I am cleaning demographic data that has been submitted by 10+ school districts and the submissions are not standardized/uniform. I would like to find patterns and recode them so that the data is clean and simple.
Let's say I have a variable called Race
, and one of the categories is Native Hawaiian - Pacific Islander
.
School A submits this category as Native Hawaiian or Other Pacific Islander
. School B submits this category as Native Hawaiian/Pacific Islander
. School C submits this category as Native Hawaiian or Pacific Islander
.
How could I recode this such that if R sees the word Pacific
anywhere in the variable, it will recode to Native Hawaiian - Pacific Islander
?
Here is the original data:
df_original <- data.frame(Race=c("Native Hawaiian or Other Pacific Islander",
"Native Hawaiian/Pacific Islander", "Native Hawaiian or Pacific Islander",
"Black or African American", "Black", "Black/African American"))

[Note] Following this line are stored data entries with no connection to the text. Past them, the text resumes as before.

| Compound | Symmetry | Method | Result | measured |
|---|---|---|---|---|
| LaNbSn intermetallic | P4/nmm | DFT (r2SCAN) | R at λ = 450 nm 48 %; R at λ = 550 nm 54 %; R at λ = 633 nm 52 %; R at λ = 650 nm 52 % | - |
| cementite-type Co3C | - | DFT (r2SCAN) | slope of ln(magnetic moment) vs. ln(volume) 1.00; bulk modulus B 249 GPa | bulk modulus 237 GPa (synchrotron XRD in a diamond anvil cell) |
| Sc3VNi12 | P4/mmm | DFT (r2SCAN) | mean Sc Bader volume 9.2 Å3; mean V Bader volume 9.2 Å3; mean Ni Bader volume 12.9 Å3 | - |
| Se4 Si1 Sn2 | P21/c | r2SCAN+rVV10 | shortest Si–Se distance 2.27 Å; shortest Sn–Se distance 2.77 Å | - |
| CsCl-type LaCd | Pm-3m | DFT (r2SCAN) | small-sphere absorption in water over the 400–700 nm range 23 μm²/μm³; small-sphere absorption in water over the 700–1350 nm range 5.6 μm²/μm³ | - |
| La2C (lanthanum carbide) | R-3m | r2SCAN+rVV10 | La 5d PDOS at E_F (states/eV/La atom) 0.65; La 4f PDOS at E_F (states/eV/La atom) 0.059; C 2p PDOS at E_F (states/eV/C atom) 0.087 | - |
| BaLu2CoO5 (barium lutetium cobalt oxide) | Pnma | r2SCAN+U | energy above hull (E_hull) 1 meV per atom; theoretical density 8.72 g/cm³ | - |
| MgAlTiS4 (magnesium aluminum titanium sulfide) | Imma | DFT (r2SCAN) | mean Mg Bader volume 6.4 Å3; mean Al Bader volume 4.8 Å3; mean Ti Bader volume 9.9 Å3; mean S Bader volume 28.9 Å3 | - |
| SmCoH6 (samarium cobalt hydride) | R-3m | DFT (r2SCAN) | magnitude of the H quadrupole coupling constant 0.075 MHz; H NQR frequency ν_NQR (highest line) 0.063 MHz | - |
| Cs1 H1 O7 Si3 | P212121 | DFT (r2SCAN) | 2p orbital population per O atom (occupied states) 5.2; occupied O 2p band center relative to the valence band maximum -2.95 eV | - |
| C2 Cl3 Cs2 N1 O5 Ru1 | P-1 | r2SCAN with spin–orbit coupling | spin-splitting energy ΔE (VB) 0.00 meV; valence-band spin-splitting coefficient α 0.00 eV Å; magnitude of the conduction-band spin splitting 0.00 meV; spin-splitting parameter α of the conduction band 0.00 eV Å | - |
| Se1 Te1 Ti1 | P2/m | r2SCAN+rVV10 | EFG tensor eigenvalue V_zz for Te 11.7 ×10²¹ V/m²; Te quadrupolar asymmetry parameter η_Q 0.82; EFG tensor eigenvalue V_zz for Se -4.46 ×10²¹ V/m²; Se quadrupolar asymmetry parameter η_Q 0.58 | - |
| Cs3Au2Br7 (cesium gold bromide) | I4/mmm | r2SCAN+rVV10 | average Cs Bader charge 0.85 e; average Au Bader charge 0.43 e; average Br Bader charge -0.49 e | - |
| CrSiTe4 | C2/m | r2SCAN+rVV10 | V/N 26.5 Å3/atom | - |
| Pd5In2Ge (palladium indium germanide) | Pbam | DFT (r2SCAN) | average Pd Bader charge -0.39 e; average In Bader charge 0.75 e; average Ge Bader charge 0.43 e | - |
| BiO2 | Pmc21 | DFT (r2SCAN) | VB1–VB2 splitting 0.06 eV | - |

Here is the ideal cleaned data:
df_desired <- data.frame(Race=c("Native Hawaiian - Pacific Islander","Native Hawaiian - Pacific Islander",
"Native Hawaiian - Pacific Islander","Black - African American",
"Black - African American","Black - African American"))
grepl()
will return TRUE
for strings that contain "Pacific" and False
otherwise. Use that to subset your vector and replace with the string you want:
df_original$Race[grepl("Pacific", df_original$Race)] <- "Native Hawaiian - Pacific Islander"